The first line of the data below and every line after it, through the one with "HfZrN2 (11-20) (space", must be transcribed without change.
DATA TO EXAMINE START
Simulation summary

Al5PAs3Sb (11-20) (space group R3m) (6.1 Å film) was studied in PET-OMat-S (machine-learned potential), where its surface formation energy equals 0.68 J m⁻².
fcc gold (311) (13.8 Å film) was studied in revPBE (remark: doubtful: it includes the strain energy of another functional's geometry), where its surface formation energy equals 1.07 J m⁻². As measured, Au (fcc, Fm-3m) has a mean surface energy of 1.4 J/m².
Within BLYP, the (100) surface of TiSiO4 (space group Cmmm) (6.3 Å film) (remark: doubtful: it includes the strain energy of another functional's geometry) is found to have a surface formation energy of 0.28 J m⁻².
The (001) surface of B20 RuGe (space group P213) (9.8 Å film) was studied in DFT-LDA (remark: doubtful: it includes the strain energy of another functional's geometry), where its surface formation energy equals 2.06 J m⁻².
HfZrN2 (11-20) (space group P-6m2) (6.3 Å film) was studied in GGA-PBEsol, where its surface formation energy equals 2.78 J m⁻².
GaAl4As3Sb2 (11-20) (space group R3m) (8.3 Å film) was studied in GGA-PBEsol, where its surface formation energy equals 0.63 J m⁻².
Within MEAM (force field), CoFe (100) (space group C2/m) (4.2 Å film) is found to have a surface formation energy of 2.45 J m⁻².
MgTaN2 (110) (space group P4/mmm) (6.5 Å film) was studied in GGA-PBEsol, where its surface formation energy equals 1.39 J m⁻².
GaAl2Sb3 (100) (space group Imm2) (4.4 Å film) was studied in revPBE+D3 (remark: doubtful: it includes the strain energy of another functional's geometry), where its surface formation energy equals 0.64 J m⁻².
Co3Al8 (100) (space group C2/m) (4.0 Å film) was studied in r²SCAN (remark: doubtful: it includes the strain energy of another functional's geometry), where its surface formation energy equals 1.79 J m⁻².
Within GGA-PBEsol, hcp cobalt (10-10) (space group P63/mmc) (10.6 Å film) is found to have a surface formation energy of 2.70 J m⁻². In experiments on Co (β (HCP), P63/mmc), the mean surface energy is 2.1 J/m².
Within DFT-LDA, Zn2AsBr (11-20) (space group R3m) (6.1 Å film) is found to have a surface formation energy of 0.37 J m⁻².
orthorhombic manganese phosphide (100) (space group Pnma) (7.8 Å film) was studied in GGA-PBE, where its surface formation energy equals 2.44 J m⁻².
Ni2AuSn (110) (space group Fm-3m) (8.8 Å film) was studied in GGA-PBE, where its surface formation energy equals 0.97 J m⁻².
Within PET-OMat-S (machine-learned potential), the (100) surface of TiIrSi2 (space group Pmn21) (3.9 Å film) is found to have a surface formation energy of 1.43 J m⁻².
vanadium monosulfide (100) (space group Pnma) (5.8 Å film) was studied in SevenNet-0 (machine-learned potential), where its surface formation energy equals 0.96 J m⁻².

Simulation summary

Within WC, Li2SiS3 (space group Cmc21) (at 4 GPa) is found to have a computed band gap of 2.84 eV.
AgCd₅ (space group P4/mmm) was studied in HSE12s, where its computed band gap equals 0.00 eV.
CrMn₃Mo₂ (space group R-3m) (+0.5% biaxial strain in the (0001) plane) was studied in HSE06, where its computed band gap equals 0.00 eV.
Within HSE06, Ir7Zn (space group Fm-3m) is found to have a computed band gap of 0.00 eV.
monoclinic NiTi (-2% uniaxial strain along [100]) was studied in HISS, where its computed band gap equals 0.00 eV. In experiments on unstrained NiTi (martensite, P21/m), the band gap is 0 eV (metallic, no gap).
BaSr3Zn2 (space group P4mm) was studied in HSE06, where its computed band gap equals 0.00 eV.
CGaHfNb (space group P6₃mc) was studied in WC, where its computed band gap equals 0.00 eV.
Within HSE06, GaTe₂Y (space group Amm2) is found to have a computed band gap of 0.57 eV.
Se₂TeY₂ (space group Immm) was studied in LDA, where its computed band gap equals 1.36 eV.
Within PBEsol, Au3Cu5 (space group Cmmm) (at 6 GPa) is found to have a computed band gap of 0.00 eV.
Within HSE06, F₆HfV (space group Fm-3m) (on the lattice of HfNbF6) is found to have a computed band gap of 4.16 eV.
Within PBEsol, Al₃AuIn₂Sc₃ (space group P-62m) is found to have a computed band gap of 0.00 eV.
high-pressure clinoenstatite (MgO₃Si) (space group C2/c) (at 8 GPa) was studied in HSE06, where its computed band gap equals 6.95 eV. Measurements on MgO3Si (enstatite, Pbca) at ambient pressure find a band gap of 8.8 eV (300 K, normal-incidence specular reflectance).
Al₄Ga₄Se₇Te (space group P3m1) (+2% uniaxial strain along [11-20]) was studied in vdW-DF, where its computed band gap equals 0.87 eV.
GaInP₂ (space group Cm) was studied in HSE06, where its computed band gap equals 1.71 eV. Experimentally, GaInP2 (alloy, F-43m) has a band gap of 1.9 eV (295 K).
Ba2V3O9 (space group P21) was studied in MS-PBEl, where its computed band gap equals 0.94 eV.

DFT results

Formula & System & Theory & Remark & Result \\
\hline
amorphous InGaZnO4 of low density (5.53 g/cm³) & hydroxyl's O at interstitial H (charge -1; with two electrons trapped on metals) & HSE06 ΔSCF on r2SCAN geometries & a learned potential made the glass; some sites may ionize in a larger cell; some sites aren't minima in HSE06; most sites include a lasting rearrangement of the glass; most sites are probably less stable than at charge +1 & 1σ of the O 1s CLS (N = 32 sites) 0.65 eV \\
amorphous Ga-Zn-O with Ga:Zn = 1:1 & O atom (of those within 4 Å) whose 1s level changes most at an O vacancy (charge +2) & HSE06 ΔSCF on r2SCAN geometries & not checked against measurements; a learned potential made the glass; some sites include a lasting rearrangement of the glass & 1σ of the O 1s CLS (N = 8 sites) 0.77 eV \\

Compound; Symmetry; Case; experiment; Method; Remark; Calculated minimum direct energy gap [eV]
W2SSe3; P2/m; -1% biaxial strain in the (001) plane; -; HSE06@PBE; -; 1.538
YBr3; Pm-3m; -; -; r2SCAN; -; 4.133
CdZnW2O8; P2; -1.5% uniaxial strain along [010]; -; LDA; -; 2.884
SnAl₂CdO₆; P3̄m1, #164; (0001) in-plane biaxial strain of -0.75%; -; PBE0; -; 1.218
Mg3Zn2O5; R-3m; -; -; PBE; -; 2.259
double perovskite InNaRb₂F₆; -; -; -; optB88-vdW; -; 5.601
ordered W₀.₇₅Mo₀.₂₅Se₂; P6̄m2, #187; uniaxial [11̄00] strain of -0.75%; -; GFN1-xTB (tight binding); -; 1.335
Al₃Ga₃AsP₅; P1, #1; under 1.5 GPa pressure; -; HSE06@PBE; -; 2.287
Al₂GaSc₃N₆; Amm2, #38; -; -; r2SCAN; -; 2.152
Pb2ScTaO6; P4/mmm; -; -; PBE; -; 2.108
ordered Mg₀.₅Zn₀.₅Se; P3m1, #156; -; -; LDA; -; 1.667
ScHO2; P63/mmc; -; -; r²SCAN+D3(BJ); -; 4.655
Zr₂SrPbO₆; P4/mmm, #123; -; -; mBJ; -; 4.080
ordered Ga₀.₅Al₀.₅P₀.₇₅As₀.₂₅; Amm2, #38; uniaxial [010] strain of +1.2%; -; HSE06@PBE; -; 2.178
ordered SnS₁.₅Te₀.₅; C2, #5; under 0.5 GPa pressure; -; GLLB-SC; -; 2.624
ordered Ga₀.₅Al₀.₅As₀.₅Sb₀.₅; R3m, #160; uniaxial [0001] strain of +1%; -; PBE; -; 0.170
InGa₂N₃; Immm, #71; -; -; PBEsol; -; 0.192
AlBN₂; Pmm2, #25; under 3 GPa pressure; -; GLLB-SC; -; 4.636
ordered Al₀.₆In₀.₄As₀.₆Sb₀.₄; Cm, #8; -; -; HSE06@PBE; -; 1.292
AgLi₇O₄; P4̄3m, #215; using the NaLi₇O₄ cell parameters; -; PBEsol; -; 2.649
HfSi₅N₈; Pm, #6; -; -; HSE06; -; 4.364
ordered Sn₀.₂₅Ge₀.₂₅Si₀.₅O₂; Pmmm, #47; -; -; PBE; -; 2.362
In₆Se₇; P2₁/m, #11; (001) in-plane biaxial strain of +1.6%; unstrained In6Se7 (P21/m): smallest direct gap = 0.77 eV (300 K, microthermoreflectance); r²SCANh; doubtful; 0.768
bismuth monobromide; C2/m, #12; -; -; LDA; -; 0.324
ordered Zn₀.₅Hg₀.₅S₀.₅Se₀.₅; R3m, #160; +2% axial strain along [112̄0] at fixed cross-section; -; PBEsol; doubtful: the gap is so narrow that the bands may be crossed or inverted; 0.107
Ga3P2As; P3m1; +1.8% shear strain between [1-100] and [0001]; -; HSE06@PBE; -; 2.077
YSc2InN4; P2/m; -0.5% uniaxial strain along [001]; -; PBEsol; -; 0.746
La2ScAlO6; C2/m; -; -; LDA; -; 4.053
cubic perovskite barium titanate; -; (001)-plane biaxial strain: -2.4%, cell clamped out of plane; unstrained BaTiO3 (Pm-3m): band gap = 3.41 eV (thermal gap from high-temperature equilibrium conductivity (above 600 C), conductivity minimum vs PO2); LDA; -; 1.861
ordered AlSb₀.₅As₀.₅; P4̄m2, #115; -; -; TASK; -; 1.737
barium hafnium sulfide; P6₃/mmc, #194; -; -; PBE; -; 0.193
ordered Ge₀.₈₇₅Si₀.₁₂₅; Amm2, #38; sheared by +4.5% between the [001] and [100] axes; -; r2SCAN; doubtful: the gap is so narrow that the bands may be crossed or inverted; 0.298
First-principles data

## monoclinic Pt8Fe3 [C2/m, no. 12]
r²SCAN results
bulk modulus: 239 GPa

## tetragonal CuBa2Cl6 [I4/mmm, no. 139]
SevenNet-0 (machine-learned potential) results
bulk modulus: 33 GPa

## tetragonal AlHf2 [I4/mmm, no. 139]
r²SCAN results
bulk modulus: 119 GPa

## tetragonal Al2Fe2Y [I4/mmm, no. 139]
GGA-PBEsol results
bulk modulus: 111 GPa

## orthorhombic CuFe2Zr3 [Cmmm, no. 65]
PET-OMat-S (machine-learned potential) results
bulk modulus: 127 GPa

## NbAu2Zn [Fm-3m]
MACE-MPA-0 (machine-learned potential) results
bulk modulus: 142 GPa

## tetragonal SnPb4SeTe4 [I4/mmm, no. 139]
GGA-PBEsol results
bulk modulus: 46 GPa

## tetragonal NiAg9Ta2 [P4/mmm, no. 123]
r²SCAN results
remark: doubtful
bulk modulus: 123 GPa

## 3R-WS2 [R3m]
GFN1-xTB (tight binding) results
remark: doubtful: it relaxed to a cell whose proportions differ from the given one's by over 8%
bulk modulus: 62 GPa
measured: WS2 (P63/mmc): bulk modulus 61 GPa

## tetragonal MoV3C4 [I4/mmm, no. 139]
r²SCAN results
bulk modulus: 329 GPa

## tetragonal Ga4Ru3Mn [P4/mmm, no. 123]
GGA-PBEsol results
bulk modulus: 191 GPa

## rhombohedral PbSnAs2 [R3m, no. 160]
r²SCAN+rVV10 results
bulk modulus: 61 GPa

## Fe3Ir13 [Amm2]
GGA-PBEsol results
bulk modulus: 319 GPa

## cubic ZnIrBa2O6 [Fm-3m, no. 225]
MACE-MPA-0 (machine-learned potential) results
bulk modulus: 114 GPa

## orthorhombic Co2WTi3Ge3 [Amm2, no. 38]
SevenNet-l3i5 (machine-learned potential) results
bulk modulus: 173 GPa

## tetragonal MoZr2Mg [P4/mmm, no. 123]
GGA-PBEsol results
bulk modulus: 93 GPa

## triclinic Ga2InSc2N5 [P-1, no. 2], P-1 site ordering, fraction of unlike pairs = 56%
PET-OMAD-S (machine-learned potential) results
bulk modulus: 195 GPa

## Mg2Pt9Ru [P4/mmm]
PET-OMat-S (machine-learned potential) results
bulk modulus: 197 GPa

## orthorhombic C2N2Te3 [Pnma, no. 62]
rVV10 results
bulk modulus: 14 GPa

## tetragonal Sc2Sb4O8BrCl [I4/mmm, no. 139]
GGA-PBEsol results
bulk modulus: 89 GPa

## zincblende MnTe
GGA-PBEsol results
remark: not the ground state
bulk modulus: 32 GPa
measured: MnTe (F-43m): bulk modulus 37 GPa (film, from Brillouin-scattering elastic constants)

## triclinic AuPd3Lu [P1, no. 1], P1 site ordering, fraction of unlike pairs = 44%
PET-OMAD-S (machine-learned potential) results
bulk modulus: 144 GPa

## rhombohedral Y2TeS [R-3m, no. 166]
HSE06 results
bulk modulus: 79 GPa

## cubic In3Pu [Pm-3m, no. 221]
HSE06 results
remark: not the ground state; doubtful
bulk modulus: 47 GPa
DATA TO EXAMINE END
**RESPONSE BELOW:**
Simulation summary

Al5PAs3Sb (11-20) (space group R3m) (6.1 Å film) was studied in PET-OMat-S (machine-learned potential), where its surface formation energy equals 0.68 J m⁻².
fcc gold (311) (13.8 Å film) was studied in revPBE (remark: doubtful: it includes the strain energy of another functional's geometry), where its surface formation energy equals 1.07 J m⁻². As measured, Au (fcc, Fm-3m) has a mean surface energy of 1.4 J/m².
Within BLYP, the (100) surface of TiSiO4 (space group Cmmm) (6.3 Å film) (remark: doubtful: it includes the strain energy of another functional's geometry) is found to have a surface formation energy of 0.28 J m⁻².
The (001) surface of B20 RuGe (space group P213) (9.8 Å film) was studied in DFT-LDA (remark: doubtful: it includes the strain energy of another functional's geometry), where its surface formation energy equals 2.06 J m⁻².
HfZrN2 (11-20) (space group P-6m2) (6.3 Å film) was studied in GGA-PBEsol, where its surface formation energy equals 2.78 J m⁻².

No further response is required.